The host squad put together a championship lineup this year, and finished first in the Interior Division of the BCHL with a 41-13-3-1 record. That earned them a first-round bye.
In the second round they just edged out the Merritt Centennials 4-3 in a back-and-forth series. Interestingly, the Centennials had a sub-.500 record. But the BCHL is known to be a balanced league, and seeing lower seeds upset favourites is not uncommon.
The Vees then won another seven-game classic against the Vernon Vipers, the second seed in the Interior Division. That set up the final against the Chiefs, which as noted earlier they were able to win in in seven games. Despite having a first-round bye, the Western Canada Cup hosts played the maximum games possible for them in the playoffs – 21 in total.
Nicholas Jones led the way offensively for the Vees, as he scored 10 goals and 17 assists in 21 games. Incredibly only three players had 10 or more points for the Vees in the playoffs – Chris Klack (18 points) and Grant Cruikshank (12 points) being the other two.
Mathew Robson played every minute in goal for the Vees, posting a 2.21 GAA and a .920 save percentage.
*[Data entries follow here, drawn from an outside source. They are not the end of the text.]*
Crystal record: Be15Hf6Co8 (Fm-3m)

The starting structure is Materials Project mp-1212451.

VASP relaxed the atoms and the lattice in PBE, with PBE PAW potentials (Be, Co, Hf_pv), a 520 eV cutoff, Gaussian smearing of 0.1 eV and 4×4×4 k-points along the computed cell's own vectors. The spins are collinear and spin–orbit coupling is left out, so no moment has an orbital part. An atom's moment is the part within a sphere round it, so the atoms' moments needn't add up to the cell's.

Computing times, on virtual CPUs of a shared server
Method | k-points | Work | Runs | Total CPU time
PBE (VASP) | 4×4×4 | 1 cell of 29 atoms, relaxed | 4 | 2 h
A total includes any relaxation, mostly from another method's geometry, and further runs for band edges, spin states, other properties or references, whose cells and meshes can differ.

The PBE formation energy is against the pure elements, each relaxed by the same method, and has no fitted corrections. In a test on known compounds, such values lay typically 0.05 eV per atom from measured enthalpies, and over 0.18 in one case of ten. It doesn't show whether the crystal is stable against other compounds.

Property | Method and value
Net spin moment of the 29-atom cell | PBE gives 0.00 μB
Formation energy | PBE gives −0.335 eV/atom
Volume | PBE gives 11.25 Å³ per atom

In PBE the state given has no atom with a moment of 0.1 μB or more, and no gap or one of under 0.1 eV. Its spins started with sizes of 2.5 μB on Co. The crystal was first relaxed from a start with parallel spins, and two other patterns of signs were then tried at that geometry. Both ended with much the same moments as the first. An order that wasn't tried may lie lower. The relaxation kept the symmetry of the atoms and their starting spins. Any distortions of under 0.02 Å were then averaged out.

The crystal is cubic (Fm-3m). Its 29-atom cell in JSON:
{"lattice_angstrom": [[0.0, 5.4638, 5.4638], [5.4638, 0.0, 5.4638], [5.4638, 5.4638, 0.0]], "species": ["Be", "Be", "Be", "Be", "Be", "Be", "Be", "Be", "Be", "Be", "Be", "Be", "Be", "Be", "Be", "Co", "Co", "Co", "Co", "Co", "Co", "Co", "Co", "Hf", "Hf", "Hf", "Hf", "Hf", "Hf"], "fractional": [[0.8218, 0.8218, 0.8218], [0.1782, 0.1782, 0.1782], [0.8218, 0.8218, 0.5346], [0.8218, 0.5346, 0.8218], [0.1782, 0.1782, 0.4654], [0.1782, 0.4654, 0.1782], [0.5346, 0.8218, 0.8218], [0.4654, 0.1782, 0.1782], [0.0, 0.5, 0.5], [0.5, 0.0, 0.0], [0.5, 0.0, 0.5], [0.0, 0.5, 0.0], [0.5, 0.5, 0.0], [0.0, 0.0, 0.5], [0.5, 0.5, 0.5], [0.6249, 0.6249, 0.6249], [0.3751, 0.3751, 0.3751], [0.6249, 0.6249, 0.1254], [0.6249, 0.1254, 0.6249], [0.3751, 0.3751, 0.8746], [0.3751, 0.8746, 0.3751], [0.1254, 0.6249, 0.6249], [0.8746, 0.3751, 0.3751], [0.2118, 0.7882, 0.7882], [0.7882, 0.2118, 0.2118], [0.7882, 0.2118, 0.7882], [0.2118, 0.7882, 0.2118], [0.7882, 0.7882, 0.2118], [0.2118, 0.2118, 0.7882]]}

Spin moments in μB, in the same order of atoms:
PBE: 0.00 0.00 0.00 0.00 0.00 0.00 0.00 0.00 0.00 0.00 0.00 0.00 0.00 0.00 0.00 0.00 0.00 0.00 0.00 0.00 0.00 0.00 0.00 0.00 0.00 0.00 0.00 0.00 0.00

The Brooks Bandits repeated as AJHL champions with a 4-0 series victory in the league final against the Whitecourt Wolverines.
The Bandits were barely challenged in the post-season. They needed five games to advance in the semifinal against the Okotoks Oilers, with their lone setback coming in overtime. In the second round of the playoffs they swept away the Olds Grizzlys, scoring 33 goals in four games. And thanks to their stellar 51-5-4 regular season record, the Brooks Bandits enjoyed a first-round bye.
Brooks brings some real fire-power to the WCC. Their leading scorer Josh McKechney had 23 points in just 13 post-season games, while teammate Parker Foo had 10 goals and 10 assists. Brooks also had 10 players with at least 10 points in the playoffs.
In goal, Mitchel Benson played every minute of the post-season, posting a 12-1 record with a 1.21 GAA and a .949 save percentage and four shutouts.
The Battleford Stars won their first SJHL championship since 2000 with a flawless playoff performance, winning 12 straight games.
After avoiding the ‘Survivor Series’ opening round thanks to a 48-9-1 record, the Stars opened up the playoffs with a 4-0 series sweep over the Weyburn Red Wings, won the league semifinal against the Estevan Bruins with four straight wins, and then dispatched the Flin Flon Bombers with four more victories in the league final.
Unlike the Portage Terriers, the Battleford Stars clinched every series on the road.
California product Coby Downs led the way offensively for the Stars with 25 points in 11 playoff games. Keaton Holinaty was the team’s top goal scorer with 10 goals and three assists in 12 games. Interestingly, he only had 20 goals in 56 regular season games, so he clearly elevated his game in the post season.
Between the pipes the Stars used both netminders in the post season, though Taryn Kotchorek played the majority of the minutes. He won nine games, and had a 2.04 GAA and a .925 save percentage. The backup plan is no slouch either. Joel Grzybowski had three post-season wins and put up a 2.09 GAA and a .930 save percentage.